Hey, we aren't inventing the wheel here. This has been done all over the world with a good record of success. We can leave those European garages, with their mass transit or light-rail hubs (what a concept!), out of the discussion for now. But look at the other medium-sized cities with municipal parking. Just two hours to our south, Naples has a fine downtown parking garage that is good-looking, well landscaped, unthreatening and popular.

In Oregon, Portland has a system of city parking garages around the periphery of the downtown core, linked with a magical and thoroughly efficient tram system, which is free of charge in the downtown. Eugene (also in Oregon-what is it about those people? It must be the pinot noir) has built and is building more city-owned and privately operated garages around the central core.

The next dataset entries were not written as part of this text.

Crystal & Symmetry & Case & Method & Remark & Result \\
\hline
triclinic K$_2$Cu$_3$Ge$_5$O$_{14}$ & P$\bar{1}$, triclinic & neutral v$_{O}$ defect (site 1 of 7), simulation box of 48 atoms & AM05 & - & total spin magnetic moment of the cell 3.999 μB; largest single-site spin moment (m$_{max}$) 0.560 μB \\
monoclinic Cu$_2$SiS$_3$ & - & Cr$_{Cu}$ defect (site 1 of 2), doped with 25% chromium & TASK & - & total spin magnetic moment of the cell 5 μB; largest single-site spin moment (m$_{max}$) 3.876 μB \\
ZrO2 & Pca21 & Ag substituting for Zr, 1 in 8 & r²SCAN & - & total spin magnetic moment of the cell 1 μB; largest single-site spin moment (m$_{max}$) 0.432 μB \\
tetragonal Mg$_7$NiO$_8$ & P4/mmm, tetragonal & neutral v$_{Mg}$ defect (site 1 of 4), simulation box of 32 atoms & vdW-DF-cx & - & total spin magnetic moment of the cell 0.068 μB; largest single-site spin moment (m$_{max}$) 0.080 μB \\
tetragonal Cs$_2$SrMgBi$_2$ & P$\bar{4}$m2, tetragonal & Ag$_{Mg}$ defect, 1/4 substitution & DFT-LDA & doubtful & total spin magnetic moment of the cell 0.007 μB; largest single-site spin moment (m$_{max}$) 0.001 μB \\
rhombohedral La$_2$GeI$_2$ & R$\bar{3}$m, rhombohedral & As$_{Ge}$ defect, 1/7 substitution & r²SCAN+D3(BJ)-ATM & doubtful & total spin magnetic moment of the cell 0.464 μB; largest single-site spin moment (m$_{max}$) 0.014 μB \\
tetragonal ordered Cs$_{0.5}$K$_{0.5}$NaTe & P4mm, tetragonal & neutral v$_{Cs}$ defect, simulation box of 24 atoms & HSE & doubtful & total spin magnetic moment of the cell 1 μB \\
stannite-type Cu2ZnGeS4 & - & Cr(Zn) defect, 1 in 5 & GGA-PBEsol & - & total spin magnetic moment of the cell 4 μB; largest single-site spin moment (m$_{max}$) 3.167 μB \\
trigonal LiNbO$_3$ & - & Ge$_{Nb}$ defect, 1/8 substitution & SOGGA & - & total spin magnetic moment of the cell 0.999 μB; largest single-site spin moment (m$_{max}$) 0.202 μB \\
Sr2CaSnTe4 & P2/m & neutral Sr vacancy (site 1 of 2), 32-atom cell & DFT-LDA & - & total spin magnetic moment of the cell 0.002 μB; largest single-site spin moment (m$_{max}$) 0.000 μB \\
monoclinic CaGa$_4$O$_7$ & C2/c, monoclinic & C$_{O}$ defect (site 2 of 4), doped with 7.14% carbon & mBEEF & - & total spin magnetic moment of the cell 2 μB; largest single-site spin moment (m$_{max}$) 0.850 μB \\
monoclinic KCrO$_2$ & C2/m, monoclinic & Pt$_{Cr}$ defect, 1/8 substitution & r²SCAN & doubtful: the run may have ended in a false, metastable or unconverged electronic or spin state & total spin magnetic moment of the cell 2.001 μB \\
tetragonal CuInCr$_4$Se$_8$ & I$\bar{4}$m2, tetragonal & As$_{Se}$ defect (next to 3 Cr and 1 Cu), 1/16 substitution & HSE & - & total spin magnetic moment of the cell 22.97 μB; largest single-site spin moment (m$_{max}$) 3.098 μB \\
wurtzite MgSe & P6$_3$mc, hexagonal & Ag$_{Mg}$ defect, 1/24 substitution & OFR2 & - & total spin magnetic moment of the cell 1 μB; largest single-site spin moment (m$_{max}$) 0.226 μB \\
hexagonal WO$_3$ & P6/mmm, hexagonal & Mn$_{W}$ defect, doped with 16.7% manganese & DFT-LDA & - & total spin magnetic moment of the cell 1 μB; largest single-site spin moment (m$_{max}$) 1.029 μB \\
monoclinic PdGeSe$_3$ & C2/m, monoclinic & Sb$_{Se}$ defect (site 1 of 3), 1/18 substitution & r²SCAN & - & total spin magnetic moment of the cell 1 μB; largest single-site spin moment (m$_{max}$) 0.335 μB \\
tetragonal CuAlTe$_2$ & I$\bar{4}$2d, tetragonal & Pt$_{Al}$ defect, 1/10 substitution & r²SCAN+rVV10 & doubtful & total spin magnetic moment of the cell 0.000 μB; largest single-site spin moment (m$_{max}$) 0.000 μB \\
tetragonal perovskite SnTiO3 & P4mm & Al substituting for Sn, 10% Al & rVV10 & doubtful & total spin magnetic moment of the cell 0.108 μB; largest single-site spin moment (m$_{max}$) 0.010 μB \\
tetragonal SrHfO$_3$ & - & Ir$_{Hf}$ defect, 1/8 substitution & TASK & - & total spin magnetic moment of the cell 1.002 μB; largest single-site spin moment (m$_{max}$) 0.702 μB \\
orthorhombic Ge$_2$N$_2$O & Cmc2$_1$, orthorhombic & Re$_{Ge}$ defect, doped with 8.33% rhenium & GGA-PBEsol & - & total spin magnetic moment of the cell 1 μB; largest single-site spin moment (m$_{max}$) 0.398 μB \\
beta-Si3N4 & P63/m & Nb substituting for Si, 8.33% Nb & GGA-PBEsol & - & total spin magnetic moment of the cell 1 μB \\
ε-InSe & - & Ni$_{In}$ defect (site 2 of 2), 1/16 substitution & r²SCAN+D3(BJ) & - & total spin magnetic moment of the cell 1 μB; largest single-site spin moment (m$_{max}$) 0.887 μB \\
triclinic ScAgH$_4$Cr$_2$O$_{10}$ & P$\bar{1}$, triclinic & vanadium replacing chromium, 1/6 substitution & r²SCAN+rVV10 & - & total spin magnetic moment of the cell 1 μB; largest single-site spin moment (m$_{max}$) 0.456 μB \\
monoclinic RaCuB$_2$O$_5$ & C2, monoclinic & neutral v$_{B}$ defect, simulation box of 27 atoms & GGA-PBEsol & - & total spin magnetic moment of the cell 4 μB; largest single-site spin moment (m$_{max}$) 0.729 μB \\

They are reasonably attractive, well lit and maintained, with retail on the ground floors providing, among other things, copy and courier services to the businesspeople who use them. And get this-many of them are free after 5 p.m.! The restaurant-theater-jazz-concert crowd loves them and keeps them full after business hours.

It can't be that difficult to do. After all, Sarasota County built a reasonably attractive parking garage on Ringling Boulevard, anchored by an elevator tower that echoes the architecture of the old courthouse nearby.

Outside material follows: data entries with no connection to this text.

compound	space group	case	functional	remark	result	experiment
tetragonal OS6Sn2Sr2Zn	P-421m	-	optB86b-vdW	-	ΔH_f -1.30 eV atom⁻¹	-
orthorhombic EuLiPSe4	Ama2	-	HSE06+D3	in its own antiferromagnetic order	total magnetic moment per atom 0.00 μB per atom	-
cubic O7Ti2Yb2	Fd-3m	-	DFT (r2SCAN)	-	E_iso 281 GPa; orientation-averaged Poisson's ratio 0.278; second-order elastic constant C11 373 GPa; second-order elastic constant C12 129 GPa; second-order elastic constant C13 129 GPa; second-order elastic constant C33 373 GPa	-
orthorhombic EuGa2Se4	Fddd	-	vdW-DF-cx	-	site-resolved spin magnetic moment of Eu 6.80 μ_B	-
farringtonite Mg3(PO4)2	P21/c	-	AM05	-	atomic volume 12.5 Å³ per atom	volume = 12.24 Å³/atom (296 K, diffraction)
double perovskite Ba2GdNbO6	I4/m	-	r²SCAN+rVV10	-	atomic volume 15.2 Å³ per atom	volume = 15.33 Å³/atom (diffraction)
wurtz-kesterite Li2Se4SnZn	-	-	HSE06+D3	-	theoretical energy band gap 2.70 eV	band gap = 2.0 eV (monoclinic)
Bi7O5F11	C2	on the r2SCAN structure	G0W0 from r²SCAN, plus r²SCAN's shift by spin-orbit coupling	-	theoretical minimum direct energy gap 5.49 eV	band gap = 4.05 eV (UV-vis diffuse reflectance)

Private interests have built some attractive facilities, too, such as Links Plaza. But they're limited in size and intended to serve their tenants rather than the public at large.

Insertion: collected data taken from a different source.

zinc-blende GeSi in F-43m, Be on Si's site / HSE06 hybrid DFT (remark: may be too deep) / (−/2−) thermodynamic transition level above the valence band edge: 0.44 eV / (−/2−) thermodynamic transition level below the conduction band edge: 0.66 eV
alpha-alumina, Au<sub>i</sub> / DD-RSH-CAM (remark: a lower state may be missing; spin-orbit coupling matters here, and is left out; the carriers may be the host's own; less sure for a partly filled d or f shell; the host's gap may be too wide; the guest may have taken a host atom's site; this method missed its lab check) / (+/−) thermodynamic transition level above the valence band edge: 7.38 eV / (+/−) thermodynamic transition level below the conduction band edge: 2.60 eV
2H-molybdenum diselenide, In<sub>Mo</sub> / HSE06 hybrid DFT (remark: not checked against measurements) / (0/−) thermodynamic transition level above the valence band edge: 0.52 eV / (0/−) thermodynamic transition level below the conduction band edge: 0.89 eV
α-quartz GeO2 in P3121, F on O's site next to a vacancy of Ge, in its lowest form at each charge / HSE06 hybrid DFT (remark: its two charges lie on unlike sites or axes; not checked against measurements) / (0/−) thermodynamic transition level above the valence band edge: 3.01 eV / pressure derivative of the (0/-1) level position above the valence-band maximum: -15 meV/GPa / d[E<sub>C</sub> − ε(0/-1)]/dP: 71 meV/GPa
3C-silicon carbide, Sc<sub>Si</sub> / r²SCAN with HSE06 band edges + a polaron self-interaction correction (remark: less sure for a partly filled d or f shell; this method missed its lab check) / (0/−) thermodynamic transition level above the valence band edge: 0.69 eV / (0/−) thermodynamic transition level below the conduction band edge: 1.54 eV; vs lab value: SiC (6H, P63mc): defect level above the valence band = 0.24 eV (for Sc, acceptor, first of two levels, thermal ionisation energy); SiC (phase not stated): defect level above the valence band = 0.5 eV (for Sc, acceptor, thermal activation energy at low concentration)
an adatom of C on free-standing monolayer 1T-PtSe2 / r²SCAN+rVV10 with spin–orbit coupling (remark: the same atoms are lower as another defect; an unsure charge correction; such values missed their lab check) / (2+/+) thermodynamic transition level above the valence band edge: -0.74 eV / (2+/+) thermodynamic transition level below the conduction band edge: 2.14 eV / charge-state transition energy E(+2/+1) on the absolute vacuum scale: -6.49 eV
silicon-I, H<sub>i</sub>, most stable geometry for each charge state / HSE06 hybrid DFT / (+/−) thermodynamic transition level above the valence band edge: 0.78 eV / pressure derivative of the (+1/-1) level position above the valence-band maximum: -28 meV/GPa / d[E<sub>C</sub> − ε(+1/-1)]/dP: 11 meV/GPa
macedonite (lead titanate), Co<sub>i</sub> / r²SCAN with HSE06 band edges + a hydrogenic model with r²SCAN's band mass (remark: a lower state may be missing; less sure for a partly filled d or f shell; the host's gap is unsure) / (+/0) thermodynamic transition level above the valence band edge: 3.04 eV / (+/0) thermodynamic transition level below the conduction band edge: 0.01 eV
low quartz (silica), V<sub>O</sub>-F<sub>O</sub> associate, most stable geometry for each charge state / HSE06 hybrid DFT (remark: not checked against measurements) / (+/0) thermodynamic transition level above the valence band edge: 4.92 eV / pressure derivative of the (+1/0) level position above the valence-band maximum: 90 meV/GPa / d[E<sub>C</sub> − ε(+1/0)]/dP: 15 meV/GPa
alpha-Ga2O3 in R-3c, Pb on Ga's site / DD-RSH-CAM (remark: spin-orbit coupling matters here, and is left out; the host's gap may be too wide; this method missed its lab check) / (+/−) thermodynamic transition level above the valence band edge: 4.53 eV / (+/−) thermodynamic transition level below the conduction band edge: 1.37 eV
sinoite (disilicon dinitride oxide), Ir<sub>Si</sub> / HSE06 hybrid DFT (remark: spin-orbit coupling matters here, and is left out; less sure for a partly filled d or f shell; the host's gap may be too narrow) / (2−/3−) thermodynamic transition level above the valence band edge: 4.86 eV / (2−/3−) thermodynamic transition level below the conduction band edge: 1.73 eV / (3−/4−) thermodynamic transition level above the valence band edge: 5.97 eV / (3−/4−) thermodynamic transition level below the conduction band edge: 0.63 eV
cubic boron arsenide in F-43m, Co<sub>B</sub>, μ<sub>tot</sub>(q = 0) = 2 μB, μ<sub>tot</sub>(q = -1) = 3 μB / HISS (remark: this method missed its lab check) / (0/−) thermodynamic transition level above the valence band edge: 0.35 eV / (0/−) thermodynamic transition level below the conduction band edge: 1.80 eV
Ge substitutional at the S site of freestanding single-layer 1T-SnS<sub>2</sub> / HSE06 hybrid DFT (remark: the same atoms are lower as another defect; such values missed their lab check) / (0/−) thermodynamic transition level above the valence band edge: 2.11 eV / (0/−) thermodynamic transition level below the conduction band edge: 0.41 eV / charge-state transition energy E(0/-1) on the absolute vacuum scale: -5.33 eV / (2+/0) thermodynamic transition level above the valence band edge: 1.09 eV / (2+/0) thermodynamic transition level below the conduction band edge: 1.43 eV / charge-state transition energy E(+2/0) on the absolute vacuum scale: -6.35 eV
rutile tin dioxide, W<sub>Sn</sub>, most stable geometry for each charge state / r2SCAN meta-GGA (remark: not checked against measurements) / (2+/+) thermodynamic transition level above the valence band edge: 1.32 eV / pressure derivative of the (+2/+1) level position above the valence-band maximum: 2 meV/GPa / d[E<sub>C</sub> − ε(+2/+1)]/dP: 52 meV/GPa
bixbyite In2O3 in Ia-3, interstitial O, in its lowest form at each charge / HSE06 hybrid DFT (remark: not checked against measurements) / (+/0) thermodynamic transition level above the valence band edge: 1.03 eV / pressure derivative of the (+1/0) level position above the valence-band maximum: -10 meV/GPa / d[E<sub>C</sub> − ε(+1/0)]/dP: 47 meV/GPa
monoclinic HfO2 in P21/c, interstitial B, net spin 1 μB at charge -2 and 0 μB at charge -3, in a metastable form at charge -3 / r2SCAN meta-GGA (remark: one charge is never the lowest (negative U); this method missed its lab check) / (2−/3−) thermodynamic transition level above the valence band edge: 4.08 eV / (2−/3−) thermodynamic transition level below the conduction band edge: 0.51 eV
β-silicon nitride in P6<sub>3</sub>/m, Rh<sub>Si</sub>, μ<sub>tot</sub>(q = -1) = 2 μB, μ<sub>tot</sub>(q = -2) = 3 μB / r2SCAN meta-GGA (remark: this method missed its lab check) / (−/2−) thermodynamic transition level above the valence band edge: 2.83 eV / (−/2−) thermodynamic transition level below the conduction band edge: 2.16 eV
cubic yttrium oxide, V<sub>O</sub>-N<sub>O</sub> associate, most stable geometry for each charge state / r2SCAN meta-GGA (remark: its two charges lie on unlike sites or axes; not checked against measurements) / (0/−) thermodynamic transition level above the valence band edge: 3.83 eV / pressure derivative of the (0/-1) level position above the valence-band maximum: 10 meV/GPa / d[E<sub>C</sub> − ε(0/-1)]/dP: 17 meV/GPa
Se_i within the layer of freestanding monolayer WSe<sub>2</sub> (2H phase) under a biaxial compressive strain of 2% / r²SCAN+rVV10 (remark: the same atoms are lower as another defect; such values missed their lab check) / (0/−) thermodynamic transition level above the valence band edge: 1.89 eV / (0/−) thermodynamic transition level below the conduction band edge: -0.12 eV / charge-state transition energy E(0/-1) on the absolute vacuum scale: -3.38 eV / (−/2−) thermodynamic transition level above the valence band edge: 2.18 eV / (−/2−) thermodynamic transition level below the conduction band edge: -0.42 eV / charge-state transition energy E(-1/-2) on the absolute vacuum scale: -3.08 eV
2H-molybdenum disulfide, Si<sub>Mo</sub> / DD-RSH-CAM / (0/−) thermodynamic transition level above the valence band edge: 0.31 eV / (0/−) thermodynamic transition level below the conduction band edge: 1.15 eV / (−/2−) thermodynamic transition level above the valence band edge: 0.78 eV / (−/2−) thermodynamic transition level below the conduction band edge: 0.68 eV
interstitial O in amorphous In-Ga oxide (In:Ga = 3:1), mean over sites / r2SCAN meta-GGA (remark: a learned potential made the glass; not checked against measurements, and a related check on crystals missed) / (0/2−) thermodynamic transition level above the valence band edge: 0.80 eV
wurtzite GaN in P63mc, F on N's site, in its lowest form at each charge / HSE06 hybrid DFT (remark: not checked against measurements) / (2+/0) thermodynamic transition level above the valence band edge: 2.70 eV / pressure derivative of the (+2/0) level position above the valence-band maximum: -3 meV/GPa / d[E<sub>C</sub> − ε(+2/0)]/dP: 41 meV/GPa
t-zirconia, Zn<sub>i</sub> / DD-RSH-CAM (remark: a lower state may be missing; this method missed its lab check) / (2+/0) thermodynamic transition level above the valence band edge: 5.72 eV / (2+/0) thermodynamic transition level below the conduction band edge: 0.94 eV
diamond (carbon), K<sub>i</sub> / DD-RSH-CAM (remark: the carriers may be the host's own; a lower state may be missing; not converged with the cell's size; this method missed its lab check) / (+/0) thermodynamic transition level above the valence band edge: 2.89 eV / (+/0) thermodynamic transition level below the conduction band edge: 2.66 eV
wurtzite CdS in P63mc, Ge on S's site / DD-RSH-CAM (remark: a charge may not be stable) / (2+/+) thermodynamic transition level above the valence band edge: 1.46 eV / (2+/+) thermodynamic transition level below the conduction band edge: 1.35 eV / (+/0) thermodynamic transition level above the valence band edge: 1.59 eV / (+/0) thermodynamic transition level below the conduction band edge: 1.22 eV / (−/2−) thermodynamic transition level above the valence band edge: 2.79 eV / (−/2−) thermodynamic transition level below the conduction band edge: 0.02 eV
anatase titanium dioxide, Cu<sub>i</sub> / G₀W₀@r²SCAN + r²SCAN relaxation energies (remark: a lower state may be missing; less sure for a partly filled d or f shell; the host's gap is unsure; not converged with the cell's size; not checked against measurements) / (3+/2+) thermodynamic transition level above the valence band edge: 1.20 eV
diamond-cubic germanium in Fd-3m, N<sub>i</sub> / r²SCAN with HSE06 band edges + a hydrogenic model with r²SCAN's band mass (remark: an unsure finite-size correction; a lower state may be missing; spin-orbit coupling matters here, and is left out; this method missed its lab check) / (0/−) thermodynamic transition level above the valence band edge: 0.01 eV / (0/−) thermodynamic transition level below the conduction band edge: 0.75 eV
O-site N in amorphous Ga-Zn mixed oxide ([Ga]:[Zn] = 1:5), parent site O, CN = 4: Ga (1.82 Å), Zn (1.96, 2.02, 2.38 Å) / r2SCAN meta-GGA (remark: a learned potential made the glass; not checked against measurements, and a related check on crystals missed; one site in one model) / (+/−) thermodynamic transition level above the valence band edge: 0.37 eV
additional Sb atom in organosilicate glass (SiCOH) with a 25% fraction of CH<sub>2</sub> bridging groups, averaged over the lowest-energy site in each cell / HSE06 on r²SCAN geometries (remark: not checked against measurements; the glass is a bond-switching model) / (2+/+) thermodynamic transition level above the valence band edge: 0.36 eV / (+/0) thermodynamic transition level above the valence band edge: 2.42 eV / (0/−) thermodynamic transition level above the valence band edge: 4.73 eV
wurtzite beryllium oxide, B<sub>i</sub> / G₀W₀@r²SCAN + r²SCAN relaxation energies (remark: a lower state may be missing; an unsure finite-size correction; the host's gap may be too narrow; not converged with the cell's size; not checked against measurements) / (−/3−) thermodynamic transition level above the valence band edge: 8.42 eV
Hf vacancy in freestanding monolayer 1T-HfSe<sub>2</sub> / r²SCAN+rVV10 (remark: such values missed their lab check) / (0/2−) thermodynamic transition level above the valence band edge: 0.70 eV / (0/2−) thermodynamic transition level below the conduction band edge: 0.26 eV / charge-state transition energy E(0/-2) on the absolute vacuum scale: -5.20 eV
interstitial Mg in a-Si:H with 10 at.% H, averaged over the lowest-energy site in each cell / HSE06 on r²SCAN geometries (remark: not checked against measurements; a learned potential made the glass) / (2+/0) thermodynamic transition level above the valence band edge: 0.42 eV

I'm sure there is much I don't know about the backstage antics relating to this sad show. No doubt there are facts and figures to explain some of the odd behavior we've seen of late. But the crux of the matter is simple: This city needs accessible public parking and needs it soon. The land is there; the city has the authority to create a bond issue; the downtown redevelopment now under way requires more than the dedicated parking mandated in the new buildings under construction.

Let's try to avoid another round of theatrics like the recent debacle in the Burns Court area-more like a parking soap opera than an intelligent attempt to provide a garage on the downtown edge-and get on with a solution. The operatic dragon belongs in The Magic Flute. In downtown Sarasota, cars belong on uncongested streets and in adequate parking facilities.